The emperor’s former home “is incredibly important,” said Shawn Sobers, a trustee of Fairfield House. “But it’s also incredibly buried.” Sobers, who grew up in Bath, is a professor at UWE in Bristol, the city where last year the statue of the slave trader Edward Colston was pulled down and thrown into Bristol harbour. Colston made a fortune with the Royal African Company. From the 1680s onward, he was involved in selling around 80,000 Africans into slavery. Colston’s now-empty plinth stands only 10 miles from Fairfield House. The thought that Haile Selassie lived so close to a slave trader’s monument is an arresting one.

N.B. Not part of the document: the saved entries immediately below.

Simulation summary

1. Lu2HgS4 in Fd-3m: GGA-PBE energy of formation -1.52 eV/atom
2. NbVN2 in Imm2: PET-OMat-S (machine-learned potential) energy of formation -1.14 eV/atom
3. SnC3Si in R3m: PET-MAD-S 1.6 (machine-learned potential) elastic constant C44 97.87 GPa
4. BaBrI in F-43m: rVV10 theoretical smallest direct gap 3.791 eV; vs lab value: BaBrI (Pnma): band gap 5.58 eV (measured exciton peak)
5. MnS in P63/mmc, -1.2% uniaxial strain along [0001]: GGA-PBE lattice constant a 3.554 Å, lattice constant c 5.860 Å, density 4.508 g/cm³, mean distance to the nearest neighbour 2.521 Å, shortest distance from Mn to its first shell of neighbours 2.521 Å, longest distance from Mn to its first shell of neighbours 2.521 Å; vs lab value: unstrained MnS (alabandite, Fm-3m): density 4.05 g/cm³ (calculated from X-ray cell)
6. InGa3Al2P6 in P-4m2: PET-OMat-S (machine-learned potential) lowest optical phonon at the zone centre (negative if imaginary) 60.01 cm⁻¹
7. NdNi2GaAl2 in Cmcm: GGA-PBE energy of formation -0.59 eV/atom
8. Pd3PtSe4S4 in P-1, +1.5% biaxial strain in the (001) plane: GGA-PBEsol volume 19.9 Å³/atom
9. Cd2Mg2S3Te in P3m1: GGA-PBE bulk modulus 47 GPa
10. hexagonal Ag2O: PW91 theoretical band gap 0.00 eV; vs lab value: Ag2O (Pn-3m): band gap 1.46 eV (p-type)
11. MgFeO2 in R-3m, -0.8% biaxial strain in the (0001) plane: GGA-PBEsol theoretical band gap 0.00 eV
12. simple cubic Sb, under an applied pressure of 3 GPa: WC theoretical band gap 0.00 eV; vs lab value: Sb (amorphous) at ambient pressure: band gap 0.1 eV
13. VZrS2Se2 in P-3m1, +3% biaxial strain in the (0001) plane: PBE+D3(BJ) net moment 0.19 μB/atom
14. Fe2CoNi in P4/mmm, -1.5% uniaxial strain along [100]: GGA-PBEsol lattice constant c 3.448 Å, density 8.854 g/cm³, mean distance to the nearest neighbour 2.460 Å, shortest distance from Fe to its first shell of neighbours 2.460 Å, longest distance from Fe to its first shell of neighbours 2.497 Å, mean transverse strain 0.502 %
15. K3RbO2 in Pn-3m, under an applied pressure of 4 GPa: WC theoretical smallest direct gap 1.952 eV
16. GdPtSb in F-43m: GGA-PBEsol volume 23.6 Å³/atom
17. α-SnO in P4/nmm: r2SCAN+rVV10 lattice constant a 3.800 Å, lattice constant c 4.754 Å, density 6.517 g/cm³, mean distance to the nearest neighbour 2.221 Å, shortest distance from Sn to another atom 2.221 Å; vs lab value: a = 3.802, c = 4.836 Å (litharge type (B10), 299 K), density 6.4 g/cm³ (tetragonal, PbO (red) type, X-ray)
18. CdHgZn2S4 in Cm, -3% (100) biaxial strain: Stillinger-Weber (force field) energy relative to the unstrained cell 17.47 meV/atom, mean in-plane stress, positive in tension -3.954 GPa
19. TiTa2Co9 in P4/mmm, at 5 GPa: WC density of states within about 0.4 eV of the Fermi level 1.081 states/eV per atom
20. ZrZn3 in Fm-3m: GGA-PBE (remark: without LO-TO splitting) top optical phonon 203 cm-1
21. In2TeS in Fmmm, -1% (100) biaxial strain: r²SCAN longest distance from S to its first shell of neighbours 2.505 Å, strain normal to the (100) plane 0.416 %
22. ferroelectric LiNbO3, -1% [11-20] uniaxial strain: PET-MAD-S 1.6+D3(BJ) (machine-learned potential) energy relative to the unstrained cell 0.582 meV/atom, uniaxial stress, positive in tension -1.777 GPa
23. ThZr2O6 in C2/m, keeping the ThTi2O6 lattice: HSE06 theoretical band gap 5.86 eV
24. galena (PbS) in Fm-3m, +2.25% (001) biaxial strain: GW (G₀W₀@PBE) theoretical smallest direct gap 0.911 eV; vs lab value: unstrained PbS (rocksalt, Fm-3m): smallest direct gap 0.41 eV (300 K)
25. VSnS2Se2, free-standing 2D crystal, uniaxially strained in-plane by -1.5%, normal to a shortest lattice vector: GGA-PBE transverse strain in the plane 0.434 %
26. Li2TaNbO6 in R-3: MACE-MPA-0 (machine-learned potential) (remark: without LO-TO splitting) top optical phonon 883 cm-1
27. Ti2NbN3 in P-3m1, -1.2% (0001) biaxial strain: LDA density of states within about 0.2 eV of the Fermi level 0.450 states/eV per atom
28. Ge2CO6 in C222: HSE06 theoretical smallest direct gap 5.511 eV
29. WGeSi in Cmcm, -1% (010) biaxial strain: PET-OMAD-S (machine-learned potential) energy relative to the unstrained cell 3.939 meV/atom, mean in-plane stress, positive in tension -4.568 GPa
30. thortveitite-type In2Si2O7, +2.4% uniaxial deformation along [100], cell otherwise fixed: LDA theoretical smallest direct gap 2.662 eV
31. IrNi7Si8 in Cm, ε_biax = +3% in the (001) plane, all other strains zero: GGA-PBEsol (remark: doubtful) energy relative to the unstrained cell 28.11 meV/atom
32. MgSiAs2O8 in Amm2, +2% uniaxial strain along [010]: GGA-PBEsol volume 11.5 Å³/atom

wurtzite gallium nitride, Ga self-interstitial (Ga_i), charge +2, spin 1/2, about C3v symmetry, nucleus: N with 5 Ga at 1.95 to 2.23 Å, 1.95 Å from the atom with the most spin, mean of 3 alike by DD-PBE0 on HSE06 geometries → isotropic ¹⁴N hyperfine coupling a 33.6 MHz, axial ¹⁴N hyperfine coupling b (A∥ = a + 2b) 3.34 MHz, quadrupole coupling eQVzz/h of ¹⁴N 0.71 MHz, net spin on the atom (in its Voronoi cell) 0.070 electrons
h-boron nitride, N vacancy (V_N), at the measured lattice, charge 0, spin 1/2, about Cs symmetry, nucleus: N with 3 B at 1.44 to 1.46 Å, 1.44 Å from the atom with the most spin, mean of 2 alike by HSE06 → isotropic ¹⁴N hyperfine coupling a 5.34 MHz, axial ¹⁴N hyperfine coupling b (A∥ = a + 2b) 0.84 MHz, quadrupole coupling eQVzz/h of ¹⁴N 0.58 MHz, field-gradient asymmetry η 0.86, net spin on the atom (in its Voronoi cell) 0.010 electrons, net s spin on the atom (in its PAW sphere) 0.002 electrons
beta-silicon nitride (space group P6_3/m), substitutional Sb impurity at the N site (Sb_N), charge -3, spin 1/2, on the N site with 3 Si at a mean 1.74 Å, about C1 symmetry, nucleus: N with 3 Si at 1.71 to 1.78 Å, 4.25 Å from the atom with the most spin by HSE06 (remark: this charge is never the stable one) → isotropic ¹⁴N hyperfine coupling a 14.5 MHz, axial ¹⁴N hyperfine coupling b (A∥ = a + 2b) 1.85 MHz, quadrupole coupling eQVzz/h of ¹⁴N -2.22 MHz, field-gradient asymmetry η 0.14, net spin on the atom (in its Voronoi cell) 0.042 electrons, net s spin on the atom (in its PAW sphere) 0.005 electrons
Si2N2O (space group Cmc21), Fe on Si's site, charge -2, spin 2, about C1 symmetry, nucleus: N with 2 Si at 1.64 Å and 1 Fe at 1.98 Å, 1.98 Å from the atom with the most spin by HSE06 → isotropic ¹⁴N hyperfine coupling a 2.30 MHz, axial ¹⁴N hyperfine coupling b (A∥ = a + 2b) 0.57 MHz, quadrupole coupling eQVzz/h of ¹⁴N 1.04 MHz, field-gradient asymmetry η 0.50, net spin on the atom (in its Voronoi cell) 0.054 electrons, net s spin on the atom (in its PAW sphere) 0.003 electrons
2H-aluminum nitride, substitutional Ge impurity at the N site (Ge_N), charge +2, spin 3/2, about C3v symmetry, nucleus: N with 4 Al at 1.86 to 1.90 Å, 2.96 Å from the atom with the most spin, mean of 3 alike by r2SCAN on HSE06 geometries (remark: in a test radical the isotropic part was over 25% off the all-electron value) → isotropic ¹⁴N hyperfine coupling a 6.74 MHz, axial ¹⁴N hyperfine coupling b (A∥ = a + 2b) 1.90 MHz
3C-SiC (space group F-43m), N on C's site next to a vacancy of C, 3C polytype, charge 0, spin 1/2, about Cs symmetry, nucleus: N with 3 Si at 1.79 to 1.80 Å, part of the defect, 3.63 Å from the atom with the most spin by HSE06 → isotropic ¹⁴N hyperfine coupling a -2.72 MHz, axial ¹⁴N hyperfine coupling b (A∥ = a + 2b) -0.20 MHz, quadrupole coupling eQVzz/h of ¹⁴N -2.06 MHz, field-gradient asymmetry η 0.02, net spin on the atom (in its Voronoi cell) -0.006 electrons, net s spin on the atom (in its PAW sphere) -0.001 electrons
alpha-quartz SiO2 (space group P3221), N on O's site next to N on O's site, charge -1, spin 1/2, about C1 symmetry, nucleus: N with 2 Si at 1.63 to 1.64 Å, part of the defect, 2.68 Å from the atom with the most spin by r2SCAN on HSE06 geometries (remark: HSE06, which gave the structure, may spread the hole too far; in a test radical the isotropic part was over 25% off the all-electron value) → isotropic ¹⁴N hyperfine coupling a 17.3 MHz, axial ¹⁴N hyperfine coupling b (A∥ = a + 2b) 18.6 MHz
bixbyite In2O3 (space group Ia-3), N on O's site next to Si on In's site, charge +3, spin 1/2, on the In site with 6 O at a mean 2.19 Å, about C1 symmetry, nucleus: N with 1 O at 1.36 Å and 1 Si at 1.79 Å, part of the defect and with the most spin by DD-PBE0 on HSE06 geometries → isotropic ¹⁴N hyperfine coupling a 31.5 MHz, axial ¹⁴N hyperfine coupling b (A∥ = a + 2b) 37.2 MHz, quadrupole coupling eQVzz/h of ¹⁴N -5.16 MHz, net spin on the atom (in its Voronoi cell) 0.717 electrons
monoclinic ZrO2 (space group P21/c), interstitial N, charge -2, spin 1/2, about C1 symmetry, nucleus: N with 3 Zr at 2.12 to 2.18 Å and 2 O at 2.20 to 2.42 Å, part of the defect and with the most spin by PBEsol on HSE06 geometries (remark: this charge is never the stable one) → isotropic ¹⁴N hyperfine coupling a 15.1 MHz, axial ¹⁴N hyperfine coupling b (A∥ = a + 2b) 30.1 MHz, quadrupole coupling eQVzz/h of ¹⁴N 4.57 MHz, net spin on the atom (in its Voronoi cell) 0.658 electrons
monoclinic hafnia, N–H defect pair (N_i–H_i), charge +1, spin 1/2, about C1 symmetry, nucleus: N with 1 H at 1.05 Å, 1 O at 1.35 Å and 4 Hf at 2.18 to 2.83 Å, part of the defect and with the most spin by DD-PBE0 on HSE06 geometries (remark: this charge is never the stable one) → isotropic ¹⁴N hyperfine coupling a 29.7 MHz, axial ¹⁴N hyperfine coupling b (A∥ = a + 2b) 38.2 MHz, net spin on the atom (in its Voronoi cell) 0.622 electrons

Calculated properties

| compound | symmetry | case | theory | result | measured |
|---|---|---|---|---|---|
| MnRhNiGe (manganese rhodium nickel germanide) | No. 216 | - | DFT (PBEsol) | unit-cell edge length a 5.890 Å; ρ 9.399 g/cm^3; average nearest-neighbor distance 2.551 Å | - |
| HfTiSe4 (hafnium titanium selenide) | No. 65 | +4.5% axial strain in the [100] direction | DFT (r2SCAN) | unit-cell edge length a 9.231 Å; unit-cell edge length b 8.958 Å; c-axis lattice parameter 3.647 Å; ρ 5.972 g/cm^3; average nearest-neighbor distance 2.561 Å; d_min(Hf–first shell) 2.582 Å | - |
| 8H-ZnS | No. 186 | biaxial ε_∥ = -2%, (0001) plane | DFT (PBEsol) | unit-cell edge length a 3.712 Å; c-axis lattice parameter 25.10 Å; ρ 4.322 g/cm^3; average nearest-neighbor distance 2.297 Å; d_min(S–first shell) 2.296 Å; maximum distance from S to its first-shell neighbors 2.314 Å | unstrained ZnS (8H, P63mc): a = 3.82, c = 24.96 Å; unstrained ZnS (phase not stated): density = 4.05 g/cm³ |
| Nb2S5 (niobium sulfide) | No. 65 | - | DFT (PBE) | unit-cell edge length a 4.926 Å; unit-cell edge length b 14.81 Å; c-axis lattice parameter 4.768 Å; ρ 3.305 g/cm^3; average nearest-neighbor distance 2.397 Å; min. NN distance for Nb 2.360 Å | - |
| Nb8AsP7 | No. 5 | biaxial ε_∥ = +0.75%, (001) plane | DFT (PBE) | unit-cell edge length a 4.790 Å; unit-cell edge length b 11.54 Å; c-axis lattice parameter 9.476 Å; ρ 6.561 g/cm^3; average nearest-neighbor distance 2.540 Å; d_min(Nb–first shell) 2.523 Å | - |
| ScGaN2 (scandium gallium nitride) | No. 123 | - | DFT (PBE) | unit-cell edge length a 3.115 Å; c-axis lattice parameter 4.443 Å; ρ 5.496 g/cm^3; average nearest-neighbor distance 2.203 Å; d_min(N–first shell) 2.203 Å; maximum distance from N to its first-shell neighbors 2.221 Å | - |
| Zr2Ti4NbN7 (zirconium titanium niobium nitride) | No. 166 | - | DFT (PBE) | unit-cell edge length a 3.096 Å; c-axis lattice parameter 53.10 Å; ρ 6.384 g/cm^3; average nearest-neighbor distance 2.178 Å; d_min(Zr–first shell) 2.247 Å; maximum distance from Zr to its first-shell neighbors 2.257 Å | - |
| Ni2NF | P-4m2 | - | DFT (PBEsol) | unit-cell edge length a 2.682 Å; c-axis lattice parameter 5.565 Å; ρ 6.237 g/cm^3; average nearest-neighbor distance 1.869 Å | - |
| Ru-Cu-Al compound RuCuAl4 | No. 129 | biaxial ε_∥ = -1%, (001) plane | DFT (PBE) | unit-cell edge length a 4.094 Å; c-axis lattice parameter 11.77 Å; ρ 4.589 g/cm^3; average nearest-neighbor distance 2.514 Å; d_min(Cu–first shell) 2.497 Å; maximum distance from Cu to its first-shell neighbors 2.540 Å | - |
| MgFeF4 (magnesium iron fluoride) | No. 65 | - | DFT (PBEsol) | unit-cell edge length a 6.693 Å; unit-cell edge length b 6.841 Å; c-axis lattice parameter 3.026 Å; ρ 3.743 g/cm^3; average nearest-neighbor distance 1.998 Å; d_min(Fe–first shell) 2.044 Å | - |
| As2S3 | - | sheet | DFT (PBEsol) | unit-cell edge length a 4.153 Å; unit-cell edge length b 11.38 Å; average nearest-neighbor distance 2.267 Å; height difference Δz between the highest and lowest atoms 2.673 Å | - |
| SrMnCO2 | No. 47 | +1% axial strain in the [100] direction | DFT (PBEsol) | unit-cell edge length a 3.728 Å; unit-cell edge length b 3.870 Å; c-axis lattice parameter 3.944 Å; ρ 5.445 g/cm^3; average nearest-neighbor distance 2.064 Å; d_min(O–first shell) 1.935 Å | - |
| Li-Ba-Ni-Sn compound Li2Ba3Ni2Sn8 | No. 12 | - | DFT (PBE) | unit-cell edge length a 17.86 Å; unit-cell edge length b 6.873 Å; c-axis lattice parameter 6.546 Å; β (conventional cell) 98.00 deg | - |
| Li6NbAsO8 | No. 3 | +3% axial strain in the [010] direction | DFT (PBEsol) | unit-cell edge length a 4.957 Å; unit-cell edge length b 6.115 Å; c-axis lattice parameter 5.027 Å; ρ 3.870 g/cm^3; average nearest-neighbor distance 1.933 Å; d_min(Li–first shell) 1.977 Å | - |
| Li2TiWO6 (lithium titanium tungsten oxide) | No. 146 | at a pressure of 6 GPa | DFT (PBEsol) | unit-cell edge length a 5.003 Å; c-axis lattice parameter 13.64 Å; ρ 5.755 g/cm^3; average nearest-neighbor distance 1.876 Å; d_min(Li–first shell) 2.023 Å; maximum distance from Li to its first-shell neighbors 2.164 Å | - |
| ZnSiN2 | No. 160 | - | DFT (PBE) | unit-cell edge length a 3.089 Å; c-axis lattice parameter 15.67 Å; ρ 4.673 g/cm^3; average nearest-neighbor distance 1.793 Å; d_min(N–first shell) 1.663 Å; maximum distance from N to its first-shell neighbors 2.126 Å | - |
Computed values

When HgF2 (space group P42/mnm) is calculated with DFT-PBE, the crystallographic density D$_{x}$ is 7.16 g/cm^3, the formation energy with respect to competing phases is -492 meV/atom and the E$_{coh}$ is 2.24 eV atom⁻¹. As measured, HgF2 (Fm-3m) has a cohesive energy of 2.25 eV per atom (heats of formation).

When strontium subnitride (space group #166) is calculated with DFT-r2SCAN, the average volume per atom is 29.8 Å³ per atom.

When Au$_{2}$CdIn$_{2}$ (space group #194) is calculated with r2SCAN, from the optical spectrum, the intraband plasma frequency is 7.20 eV.

We ran DFT-PBEsol on BaPd$_{3}$Zn$_{2}$ (space group #191) and found that its electrical resistivity of a square nanowire 8 nm wide at 300 K is 9.6 micro-ohm cm.

When HgTl$_{3}$Bi (space group #107) is calculated with r2SCAN+rVV10, the theoretical band gap E$_{g}$ is 0.00 eV.

When Tl$_{3}$IBr$_{2}$ (space group #63) is calculated with r2SCAN+rVV10, averaged at 300 K, the mean hole effective mass m$_{h}$* is 0.53 m₀.

We ran linear response in PBEsol on NbBeSi (space group #194) and found that its electron-phonon coupling parameter λ$_{el}$-ph is 0.40.

When Hf$_{7}$O$_{10}$F$_{8}$ (space group #7) is calculated with DFT-HSE06, the average volume per atom is 12.9 Å³ per atom.

We ran DFT-r2SCAN on Ga4Sb2O9 (space group P-3c1) and found that its formation energy is -1.82 eV atom⁻¹.

When LiMnN$_{2}$ (space group #194) is calculated with DFT-HSE06, the theoretical smallest direct band-gap energy E$_{g}$,dir is 1.13 eV.

We ran r2SCAN+rVV10 on RbZn$_{2}$Cl$_{5}$ (space group #157) and found that its d$_{h}$ is 13.4 pC/N, its minimum principal strain per unit electric field along the polar axis is -1.9 pC/N, its highest piezoelectric charge constant in shear is 16.4 pC/N and its highest piezoelectric coupling k² for thickness-shear vibration is 4.6 %.

We ran DFT-PBEsol on Ra$_{3}$Pt$_{2}$ (space group #166) and found that its logarithmic average phonon frequency ω$_{log}$ is 5.1 meV and its λ × mean-squared phonon energy is 7 meV².

When LiFeIr$_{2}$ (space group #123) is calculated with DFT-r2SCAN, the theoretical band gap E$_{g}$ is 0.00 eV.

We ran DFT-r2SCAN on ThIrSn (space group P4/nmm) and found that its max. atomic moment is 0.47 μB, its μ$_{0M}$ is 0.14 T, its abs((N_↑ − N_↓)/(N_↑ + N_↓)) at E$_{F}$ is 20 % and its energy gain of the FM state over the most stable alternative spin configuration is 15 meV per magnetic atom.

We ran DFT-r2SCAN on Be$_{2}$SbI (space group #122) and found that its ion-clamped dielectric constant (r²SCAN) is 7.13.

When Li$_{2}$ThN$_{2}$ (space group #147) is calculated with r2SCAN+rVV10, the net magnetization is 0.00 μB per atom.

When rock-salt lanthanum monosulfide is calculated with phonons alone in r2SCAN, at 300 K, the electron mean free path λ at 300 K (r2SCAN) is 6.9 nm.

We ran r2SCAN with independent particles and G0W0's gap, at long wavelengths on AlIO<sub>3</sub>Ti (space group R-3) and found that its zero-frequency birefringence at the independent-particle level is 0.097 and its independent-particle refractive index in the long-wavelength limit is 1.81.

We ran DFT-HSE06 on I-copper tungsten sulfide and found that its theoretical smallest direct band-gap energy E$_{g}$,dir is 2.71 eV.

When MgBeTe$_{2}$ (space group #122) is calculated with DFT-HSE06, the theoretical band gap E$_{g}$ is 2.86 eV.

When MgZn$_{2}$As$_{2}$ (space group #164) is calculated with DFT-HSE06, the net magnetization is 0.00 μB per atom.

We ran a sum over the Fermi surface (r2SCAN on LDA's structure, without spin-orbit coupling) on LuTaCN (space group #129) and found that its average plasma frequency is 4.78 eV, its smallest principal plasma frequency is 1.97 eV, its intraband plasma frequency maximised over crystal directions is 5.69 eV, its root-mean-square band velocity at E$_{F}$ is 6.60 10⁵ m/s, its ρλ is 15.3 10⁻¹⁶ Ω m² and its resistivity–mean free path product along the most favorable axis is 11.2 10⁻¹⁶ Ω m².

We ran DFT-HSE06 on Sr2ScTaO6 (space group P21/c) and found that its theoretical smallest direct band-gap energy E$_{g}$,dir is 5.16 eV.

When LaSn$_{2}$ (space group #65) is calculated with phonons alone in r2SCAN, at 300 K, the electron mean free path λ at 300 K (r2SCAN) is 5.5 nm.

Bristol has gone through several attempts to reckon with its past as a slaving port. However, according to Sobers, “the initiatives that the city took on—the exhibitions—have been temporary.” “The frustration was that the statue remained there, uncontextualised,” he told me. “Anything that’s tried to tell the actual deeper story has just come and gone.”
Colston’s statue was a monument to a man who didn’t deserve one, while Haile Selassie’s house is an insufficient monument to a man who does. The two seem to exist at opposite ends of a spectrum, one giving a sense of acute moral distortion, the other a more hopeful vision of Britain’s history and identity.
But they also have something in common. Both the house and the statue remind us that Britain is not an isolated country. We are not cut off, or alone. Britain has always been open to the world, for good and ill. And as more refugees try to cross the waters to find safety in these islands—as Haile Selassie himself did—and as war once again engulfs Ethiopia, it seems a fitting moment to consider which end of that spectrum better represents who we are.
Is Britain a country that welcomes and accepts difference, or one in which difference is exploited? This is the question at the root of Britain’s current cultural debates. It is the one that, in its own quiet way, Haile Selassie’s house in Bath invites us to confront.